The Indonesian archipelago is characterized by the warmest sea surface temperatures (SSTs) in the world and is a key region of the world climate system. Kida and Wijffels (2012) reported that SST cooling around the Nusa Tenggara Islands (NTIs) located at the southern Indonesia plays a crucial role in the seasonal variation of SST over a large area in the Indonesian Seas. Although they suggested that both the monsoonal winds and tidal mixing might significantly impact such SST cooling, their numerical model settings were somewhat idealized.

In this study, to investigate the mechanisms of SST cooling around the NTIs, we carry out a numerical simulation using a regional ocean model where the realistic distribution of vertical diffusivity estimated from a high resolution baroclinic tide model is incorporated. The simulated results show that significant mixing in the narrow tidal straits between the NTIs creates well-mixed waters, which spread out northward (southward) during Austral summer (winter) and finally causes significant SST cooling over a large area of southern Indonesian Seas.

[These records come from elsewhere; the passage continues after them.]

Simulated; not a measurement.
{"formula": "SrLa4Mg5", "space_group": "P4/mmm", "property": "plasma frequency and Fermi velocity", "method": {"name": "r²SCAN", "program": "The DFT code and BoltzTraP2 26.3.1", "known_error": "In our tests on 28 metals, its plasma frequencies missed the measured ones by 13% in the median and were mostly too high, most of all in the magnets Fe and FeSn, at 1.7 and 2.6 times the measured."}, "notes": ["BoltzTraP2 interpolated the bands from 180 irreducible k-points. The sums over the Fermi surface are at 300 K, without spin–orbit coupling. The plasma frequency is Drude's, unscreened. All electrons are taken to have one mean free path λ, which isn't calculated. Correlations that make electrons heavier are left out.", "These are the figures of the magnetic order that is given, and can change much with that order."], "caution": "The crystal's structure or ground state is in some doubt; see the notes after the results.", "structure": {"cell": {"a": 4.025, "c": 20.12}, "sites": [["Sr", "1a", 0, 0, 0], ["La", "2g", 0, 0, 0.2084], ["La", "2g", 0, 0, 0.4016], ["Mg", "1d", 0.5, 0.5, 0.5], ["Mg", "2h", 0.5, 0.5, 0.1116], ["Mg", "2h", 0.5, 0.5, 0.3047]], "relaxed_in": "r²SCAN", "starting_structure": "a calculated one from the Alexandria database"}, "values": {"plasma_frequency_eV": 2.64, "rms_fermi_velocity_1e5_m_per_s": 3.21, "resistivity_times_mean_free_path_1e-16_ohm_m2": 26.5, "lowest_plasma_frequency_eV": 2.48, "highest_plasma_frequency_eV": 2.71, "resistivity_times_mean_free_path_along_best_axis_1e-16_ohm_m2": 24.2, "resistivity_times_mean_free_path_along_worst_axis_1e-16_ohm_m2": 32.4, "spin_polarisation_of_current_percent": -2}, "ground_state": {"method": "r²SCAN", "program": "dft", "energy_above_hull_meV_per_atom": 13, "magnetic_order": "ferrimagnetic", "kind_of_order_is_decided_in_this_method": false}, "notes_on_the_results": {"notes": ["The plasma frequency is 2.71 eV in the ab plane and 2.48 along c, with a root mean square of 2.64.", "The resistivity times λ is 24.2 × 10⁻¹⁶ Ω m² in the ab plane and 32.4 along c, with a harmonic mean of 26.5.", "The mean plasma frequency is 1.85 eV for the majority spin and 1.88 eV for the minority spin, which add in squares. In these sums the two spins have 0.55 and 0.29 states per eV and atom, with root-mean-square velocities of 2.78 and 3.90 × 10⁵ m/s. With one relaxation time, the current's spin polarisation is 2%, in favour of the minority spin.", "The remaining notes are on the crystal's structure and ground state.", "The magnetic order is undecided, since the lowest states are too close to rank with confidence. DFT often gives a metal weak moments that the real one lacks, so this one's may not be real."]}, "run_times": {"this_property": ["r²SCAN single point with band energies, 5 runs (10 atoms, 288 k-points, spin-polarised): from 23 s (bands at 40 k-points) to 66 s (bands at 320 k-points) on 16 vCPUs (AMD EPYC), summing to 4.1 min.", "BoltzTraP2, band interpolation and Boltzmann transport, 3 runs (10 atoms): from 6 s (19 bands, 40 irreducible k-points) to 6 s (21 bands, 180 irreducible k-points) on 4 vCPUs (AMD EPYC), summing to 18 s.", "Together these used 67 vCPU-minutes."]}}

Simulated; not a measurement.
{"formula": "FeAsO2Cl", "space_group": "P2_1/m", "property": "effective masses", "method": {"name": "r²SCAN+U without spin–orbit coupling or phonons, as the bare bands' conductivity masses, averaged over each edge's carriers at 300 K", "program": "The DFT code and BoltzTraP2 26.3.1"}, "notes": ["A carrier's mass is the harmonic mean over directions.", "The distance to the next band is the least at one k-point, among the states within 0.1 eV of the edge.", "The moments are held in their order, which a real crystal may have lost at 300 K. Another order, even of nearly the same energy, can halve or double a heavy mass.", "These masses can depend strongly on the U, and with the same U two codes differed by a quarter in one of our tests. Real carriers in such a crystal may hop as small polarons, which are left out.", "The remaining notes are on the crystal's structure and ground state.", "In our tests on oxides, the gap in r²SCAN with a U missed measured ones by 0.5 eV on average, and was about as often too wide as too narrow.", "r²SCAN+U can choose the wrong magnetic order, or give one to a crystal that really has none."], "caution": "Some of these results are doubtful; see the notes after them.", "structure": {"cell": {"a": 5.906, "b": 3.782, "c": 7.025, "beta": 105}, "sites": [["Fe", "2e", 0.1951, 0.25, 0.4459], ["As", "2e", 0.149, 0.25, 0.9036], ["O", "2e", 0.9578, 0.25, 0.08], ["O", "2e", 0.9614, 0.25, 0.6522], ["Cl", "2e", 0.5461, 0.25, 0.3154]], "relaxed_in": "r²SCAN+U (U = 2.5 eV on Fe)", "starting_structure": "a calculated one from the Alexandria database"}, "values": {"electron_mass_mₑ": 13, "electron_masses_by_direction_mₑ": {"at 7° from the normal to the bc plane": 7.0, "at 7° from c": 21, "along b": 23}, "electron_density_of_states_mass_mₑ": 13, "effective_density_of_conduction_states_at_300_K_per_cm3": 1.2e+21, "distance_to_the_next_conduction_band_of_its_spin_eV": 0.0, "hole_mass_mₑ": 2.2, "hole_masses_by_direction_mₑ": {"at 13° from [101]": 1.3, "at 3° from [10−1]": 2.5, "along b": 6.7}, "hole_density_of_states_mass_mₑ": 2.6, "effective_density_of_valence_states_at_300_K_per_cm3": 1.1e+20, "distance_to_the_next_valence_band_of_its_spin_eV": 0.36}, "ground_state": {"method": "r²SCAN+U", "program": "dft", "energy_above_hull_meV_per_atom": 77, "magnetic_order": "antiferromagnetic"}, "notes_on_the_results": {"notes": ["The magnetic cell is twice as large as the crystal's primitive cell. That folds the bands, so the next band can be the same one, brought from another wavevector."], "on_the_method": {"known_error": "We have no test on magnets or on bands as narrow as its electrons', whose masses depend strongly on the functional and the U, and whose real carriers often hop as small polarons."}}, "run_times": {"this_property": ["r²SCAN+U single point with band energies, 6 runs (20 atoms, 144 k-points, spin-polarised): from 19 s (bands at 1 k-point) to 2.3 min (bands at 320 k-points) on 16 vCPUs, summing to 9.5 min.", "BoltzTraP2, band interpolation and Boltzmann transport (20 atoms, 12 bands, 612 irreducible k-points): 8 s on 4 vCPUs (AMD EPYC).", "Together these used 2.5 vCPU-hours."]}}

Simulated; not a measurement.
{"formula": "Ca4Zn2Ga", "space_group": "R-3m", "property": "relaxed structure and formation energy", "method": {"name": "r²SCAN", "program": "dft", "known_error": "On alloys and other crystals with few anions or none in our tests, it missed measured formation enthalpies by 0.05 eV per atom and volumes by 1.5% on average. Its competing phases and elements may have used any of our builds. Put on one zero, their energies agreed within 0.13 meV per atom in nine of ten, but about one magnetic run in fifty ended in another state."}, "notes": ["A learned potential took the relaxation's first steps, and DFT finished it. No distortion of lower symmetry was looked for, except any that an order of spins or orbitals brings, so the crystal may be unstable against one.", "The hull is built from a list of measured and predicted phases of these elements, in the same method. Most of those were relaxed by a learned potential and then loosely by DFT, which in a few left the potential's cell as it was.", "The states at the Fermi level are averaged over about 0.1 eV.", "A label such as Ca1 counts that element's sites, in the structure's order.", "The formation energy is relative to fcc Ca, hcp Zn and α-Ga.", "Our list of phases has no other structure of this formula, so none was compared."], "values": {"formation_energy_eV_per_atom": -0.245, "energy_above_hull_meV_per_atom": 78, "cohesive_energy_eV_per_atom": 2.26, "band_gap_eV": 0.0, "states_at_fermi_level_per_eV_per_atom": 0.66, "unenhanced_sommerfeld_coefficient_mJ_per_K2_per_mol_of_atoms": 1.54, "density_g_per_cm3": 3.08, "volume_Å3_per_atom": 27.75, "magnetic_order": "none", "dimensions_of_bonding": 3, "is_polar": false, "nearest_neighbours_Å": {"Ca–Zn": 3.14, "Ca–Ga": 3.16}, "neighbours": {"Ca1": "1 Ga at 3.16 Å, 4 Zn (3 at 3.16 and 1 at 3.22 Å) and 6 Ca (3 at 3.64 and 3 at 3.66 Å)", "Ca2": "4 Zn at 3.14 Å, 3 Ga at 3.16 Å and 6 Ca (3 at 3.64 and 3 at 3.66 Å)", "Zn": "8 Ca (4 at 3.14, 3 at 3.16 and 1 at 3.22 Å)", "Ga": "8 Ca at 3.16 Å"}, "shortest_distances_of_other_pairs_Å": {"Zn–Ga": 3.63}, "lowest_mixture_of_other_formulas": [{"formula": "Ca28Ga11", "space_group": "Imm2", "share_of_atoms": 0.506, "formation_energy_eV_per_atom": -0.362, "structure_is_from": "the Materials Project"}, {"formula": "CaZn", "space_group": "Pnma", "share_of_atoms": 0.26, "formation_energy_eV_per_atom": -0.252, "structure_is_by_analogy": true}, {"formula": "CaZn2", "space_group": "Imma", "share_of_atoms": 0.234, "formation_energy_eV_per_atom": -0.318, "structure_is_from": "the Materials Project"}], "energy_above_that_mixture_meV_per_atom": 78}, "structure": {"cell": {"a": 5.148, "c": 25.396}, "sites": [["Ca", "6c", 0, 0, 0.1245], ["Ca", "6c", 0, 0, 0.3753], ["Zn", "6c", 0, 0, 0.2514], ["Ga", "3a", 0, 0, 0]], "relaxed_in": "r²SCAN", "before_relaxation": {"source": "a calculated one from the Alexandria database", "space_group": "R-3m", "cell": {"a": 5.174, "c": 25.599}, "sites": [["Ca", "6c", 0, 0, 0.1245], ["Ca", "6c", 0, 0, 0.375], ["Zn", "6c", 0, 0, 0.252], ["Ga", "3a", 0, 0, 0]]}}, "notes_on_the_results": {"notes": ["No lower state came from starting with parallel or opposed spins."]}, "run_times": {"relaxation_and_ground_state": ["The learned potential PET-MAD, first guess at the structure, which DFT may not use (7 atoms): 8 s on 4 vCPUs (AMD EPYC).", "r²SCAN single point, 9 runs: from 7 s (7 atoms, 200 k-points, light settings) to 35 s (14 atoms, 98 k-points, spin-polarised, light settings) on 4 vCPUs (Intel Xeon), summing to 2.5 min.", "r²SCAN single point, 2 runs (14 atoms, 100 k-points, spin-polarised, light settings): 12 to 29 s each on 16 vCPUs (Intel Xeon).", "r²SCAN relaxation (7 atoms, 196 k-points, 4 steps): 20 s on 4 vCPUs (Intel Xeon).", "r²SCAN single point with band energies (7 atoms, 256 k-points, bands at 150 k-points): 10 s on 16 vCPUs (Intel Xeon).", "Together these used 26 vCPU-minutes."]}}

We therefore carry out numerical experiments where either of the monsoonal wind or localized tidal mixing in the narrow straits is switched off. These numerical experiments show that well-mixed waters in the narrow straits are continuously advected by the northward (southward) flow driven by the western (eastern) monsoonal wind during Austral summer (winter) until the Indonesian Throughflow spreads them out over a large area of southern Indonesian Seas, demonstrating the importance of the combined effect of the Ekman transport and tidal mixing.